It got me thinking. The informed consent outlines what the client can expect legally and ethically. However, it does not address the expectations of the intimate client-counselor relationship. I do not mean intimate as romantic but rather an individual sharing deep, dark details with a complete stranger. Laying the groundwork from the get go could spell the recipe for success or crumbling disaster.
Of course, my spiel took time to come together. I reflected on not only what I would want from a counselor, but more so someone I could trust. I thought about my closer relationships like my parents, best friends, and significant others up through my young adulthood. I thought about what worked in them and what they lacked. The counseling relationship was meant to mirror those relationships in a lot of ways.

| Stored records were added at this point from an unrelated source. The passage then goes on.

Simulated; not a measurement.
{"formula": "Au2SbS2", "space_group": "C2/m", "property": "band gap", "method": {"name": "HSE06, without phonons or spin–orbit coupling, but for the values that name the coupling", "program": "dft", "known_error": "In our tests on 150 semiconductors to which it gave 1 to 4 eV, HSE06 missed the measured gap by 0.3 eV on average, and was up to about 1 eV too narrow in ionic ones."}, "notes": ["HSE06's band edges were sought on its k-mesh, at points where the ground state's bands lie at or near their edges, and where its own levels pointed to a narrower gap. So a place that symmetry doesn't fix is usually taken from those bands, and is only rough.", "The change that spin–orbit coupling makes to the gap is from HSE06 made self-consistent with it.", "In our tests on 16 gaps under 4 eV, HSE06 with the coupling was 0.2 eV narrower than measured on average, and it can be 1 eV narrower in an ionic crystal.", "Coordinates of k are in the reciprocal axes of the conventional cell."], "structure": {"cell": {"a": 6.506, "b": 14.528, "c": 5.139, "beta": 94.18}, "sites": [["Au", "4e", 0.25, 0.25, 0], ["Au", "4h", 0, 0.1323, 0.5], ["Sb", "4i", 0.2101, 0, 0.9407], ["S", "8j", 0.2046, 0.3746, 0.7256]], "relaxed_in": "r²SCAN+rVV10", "starting_structure": "a calculated one, made by putting other elements into a structure from the Materials Project or the Crystallography Open Database and relaxing it with the learned potential PET-OMat"}, "values": {"band_gap_eV": 1.24, "gap_type": "indirect", "valence_top_at": "zone-boundary point k = (0, 0, 0.5)", "conduction_bottom_at": "near k = (0.49, 0.1, −0.49)", "least_direct_gap_eV": 1.63, "least_direct_gap_at": "near k = (0.49, 0.1, −0.49)", "band_gap_with_spin_orbit_eV": 1.18, "least_direct_gap_with_spin_orbit_eV": 1.63}, "ground_state": {"method": "r²SCAN+rVV10", "program": "dft", "energy_above_hull_meV_per_atom": 34, "band_gap_eV": 0.77, "band_gap_with_spin_orbit_eV": 0.7, "magnetic_order": "none"}, "run_times": {"this_property": ["HSE06 single point with band energies, 2 runs (10 atoms): 21 s (20 k-points, bands at 2 k-points) and 38 s (64 k-points, bands at 7 k-points) on 16 vCPUs (AMD EPYC).", "HSE06+SOC single point with band energies (10 atoms, 20 k-points, bands at 2 k-points): 2.6 min on 16 vCPUs (AMD EPYC).", "Together these used 58 vCPU-minutes."]}}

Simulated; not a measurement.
{"formula": "TaTe2", "space_group": "C2/m", "property": "vacancy", "of": {"defect": "Te vacancy", "site": ["Te", "4i", 0.295, 0, 0.3804], "charge": 0}, "method": {"name": "r²SCAN+rVV10 supercell, relaxed in a fixed cell", "program": "dft", "known_error": "In 25 pure metals the vacancy's energy was 0.3 eV from the measured one on average and up to 1.1 eV off; no alloy or metallic compound was checked, and of magnetic compounds only two oxides, whose O vacancies were 0.3 and 0.9 eV too high."}, "notes": ["It is in a supercell of 54 atoms that repeats every 11.0 Å.", "In the compound the chemical potential of Te is at most its element's, and wherever it is lower, the vacancy costs less by as much.", "An element's sites are numbered in the order in which the structure lists them.", "The values leave out spin–orbit coupling."], "values": {"formation_energy_with_its_atom_put_in_its_element_eV": 2.34, "the_same_with_no_atom_moved_eV": 2.84, "element_as": "trigonal Te (space group P3_121)", "change_of_net_moment_muB": 0.0}, "structure": {"cell": {"a": 14.876, "b": 3.662, "c": 9.475, "beta": 111.43}, "sites": [["Ta", "2a", 0, 0, 0], ["Ta", "4i", 0.3611, 0, 0.71], ["Te", "4i", 0.0058, 0, 0.3064], ["Te", "4i", 0.295, 0, 0.3804], ["Te", "4i", 0.3525, 0, 0.986]], "relaxed_in": "r²SCAN+rVV10", "starting_structure": "a measured one from the Crystallography Open Database"}, "ground_state": {"method": "r²SCAN+rVV10", "program": "dft", "energy_above_hull_meV_per_atom": 0, "magnetic_order": "none"}, "notes_on_the_results": {"notes": ["Of the sites that DFT relaxed, the cheapest is Te2.", "Relaxing moves the nearest atoms: 3 Ta by 0.09 to 0.26 Å outwards.", "A learned potential (PET-OMat) gave DFT its first guesses, and found no other low minimum by pushing the atoms around this vacancy. Also relaxed: Te3, 0.41 eV higher (its largest move is Ta's 0.30 Å); Te1, 0.80 eV higher (its largest move is Ta's 0.21 Å). That comparison is only on the relaxation's coarser k-points."]}, "run_times": {"this_property": ["The learned potential PET-OMat, relaxations of a supercell with a vacancy (53 atoms, 3 defect positions): 29 s on 16 vCPUs (Intel Xeon).", "r²SCAN+rVV10 relaxation in a fixed cell, 5 runs (12 k-points): from 77 s (54 atoms, 7 steps) to 2.1 min (53 atoms, 11 steps) on 16 vCPUs (AMD EPYC), summing to 7.9 min.", "r²SCAN+rVV10 single point, 14 runs: from 29 s (53 atoms, 12 k-points) to 2.7 min (53 atoms, 108 k-points) on 16 vCPUs (AMD EPYC), summing to 19 min.", "r²SCAN+rVV10 single point (9 atoms, 72 k-points): 28 s on 4 vCPUs (AMD EPYC).", "Together these used 7.3 vCPU-hours.", "Its runs, timed or not, include those on the perfect crystal, but not any shared ones behind its element's energy."]}}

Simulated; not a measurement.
{"formula": "Sr2Au5Al3", "space_group": "Ibam", "property": "Bader charges", "method": {"name": "r²SCAN, with Bader's analysis of the density", "program": "our DFT code", "known_error": "In our tests on over 100 crystals, our DFT code's and VASP's mean charges of an element differed by 0.01 e in the median, and by about 0.3 e at most, in perchlorates, where our DFT code's match a calculation with all the electrons."}, "notes": ["Sites are numbered by element in the order of the structure's list, and are given only where an element's atoms differ by 0.05 e or more.", "A Bader charge is not an oxidation state: in a salt it's usually smaller, and in an alloy it also counts how the atoms share the space.", "Our own script averages the atoms' charges, and gives any maximum of the density on a bond between two like atoms of a non-metal or metalloid to those atoms.", "Electrons between the atoms, as in an electride, count as an atom's unless the density has a maximum there.", "The values leave out spin–orbit coupling."], "structure": {"cell": {"a": 10.651, "b": 12.663, "c": 6.397}, "sites": [["Sr", "8j", 0.2352, 0.1341, 0], ["Au", "4a", 0, 0, 0.25], ["Au", "8g", 0, 0.2667, 0.25], ["Au", "8j", 0.1597, 0.4004, 0], ["Al", "4b", 0.5, 0, 0.25], ["Al", "8j", 0.1054, 0.8666, 0]], "relaxed_in": "r²SCAN", "starting_structure": "a calculated one from the Alexandria database"}, "values": {"mean_charges_e": {"Sr": 1.45, "Au": -1.56, "Al": 1.63}, "charges_of_unlike_sites_e": {"Au1": -1.75, "Au2": -1.22, "Au3": -1.8, "Al1": 1.53, "Al2": 1.67}, "mean_basin_volumes_Å3": {"Sr": 18.5, "Au": 30.1, "Al": 9.4}}, "ground_state": {"method": "r²SCAN", "program": "our DFT code", "energy_above_hull_meV_per_atom": 48, "magnetic_order": "none"}, "run_times": {"this_property": ["Our DFT code, r²SCAN single point with Bader charges (20 atoms, 256 k-points): 15 s on 16 vCPUs (AMD EPYC)."]}}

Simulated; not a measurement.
{"formula": "K3NaP2O6F2", "space_group": "P-3m1", "property": "effective masses", "method": {"name": "r²SCAN without spin–orbit coupling or phonons, as the bare bands' conductivity masses, averaged over each edge's carriers at 300 K", "program": "The DFT code and BoltzTraP2 26.3.1", "known_error": "In our tests against HSE06 with spin–orbit coupling, r²SCAN's mean masses were 8% off for the electrons of 12 semiconductors and 13% off for the holes of nine, which were mostly too light."}, "notes": ["A carrier's mass is the harmonic mean over directions.", "The distance to the next band is the least at one k-point, among the states within 0.1 eV of the edge.", "Values are capped at 50 mₑ. A heavier mass is only rough, and the interpolation's noise can make it far too light.", "The remaining notes are on the crystal's structure and ground state.", "The gap in r²SCAN is typically 20 to 30% too narrow, by our tests."], "structure": {"cell": {"a": 5.73, "c": 7.349}, "sites": [["K", "1a", 0, 0, 0], ["K", "2d", "1/3", "2/3", 0.3317], ["Na", "1b", 0, 0, 0.5], ["P", "2d", "1/3", "2/3", 0.7554], ["O", "6i", 0.1857, 0.8143, 0.7063], ["F", "2d", "1/3", "2/3", 0.9772]], "relaxed_in": "r²SCAN", "starting_structure": "a measured one from the Crystallography Open Database"}, "values": {"electron_mass_mₑ": 0.53, "electron_masses_by_direction_mₑ": {"in the ab plane": 0.57, "along c": 0.47}, "electron_density_of_states_mass_mₑ": 0.53, "effective_density_of_conduction_states_at_300_K_per_cm3": 9.7e+18, "conduction_bottom_at": "Γ", "distance_to_the_next_conduction_band_eV": 2.73, "hole_mass_mₑ": 3.0, "hole_masses_by_direction_mₑ": {"in the ab plane": 2.0, "along c": "over 50"}, "hole_density_of_states_mass_mₑ": 4.7, "effective_density_of_valence_states_at_300_K_per_cm3": 2.6e+20, "valence_top_at": "Γ", "distance_to_the_next_valence_band_eV": 0.06}, "ground_state": {"method": "r²SCAN", "program": "dft", "energy_above_hull_meV_per_atom": 0, "magnetic_order": "none"}, "notes_on_the_results": {"notes": ["Holes, whose edge lies at Γ: 1.98 mₑ in the ab plane and 570 along c, with a harmonic mean of 2.97. Their density-of-states mass, with all bands and valleys, is 4.69 mₑ. At the edge's own wavevector, the next band lies 0.09 eV lower. Among the states within 0.1 eV of the edge, that vertical distance falls to about 0.06 eV."]}, "run_times": {"this_property": ["r²SCAN single point with band energies, 2 runs (14 atoms, 48 k-points): 12 s (bands at 38 k-points) and 21 s (bands at 64 k-points) on 4 vCPUs (AMD EPYC).", "r²SCAN single point with band energies, 3 runs (14 atoms, 48 k-points): from 8 s (bands at 99 k-points) to 19 s (bands at 320 k-points) on 16 vCPUs, summing to 43 s.", "BoltzTraP2, band interpolation and Boltzmann transport (14 atoms, 3 bands, 173 irreducible k-points): 5 s on 4 vCPUs (AMD EPYC).", "Together these used 14 vCPU-minutes."]}}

After toying around with the wording, timing, and tone, I narrowed it down to three (well four) “guidelines.”
- Honesty. Just be honest. One of my biggest pet peeves is a liar. That also includes lying by omission, or leaving important details out of the story. Just be straightforward and forthcoming. It shows that you respect the other individual in the relationship. Also, if you are going to them for help, not having the whole or true story can hinder their ability to best help you. It truly is at the core of any relationship.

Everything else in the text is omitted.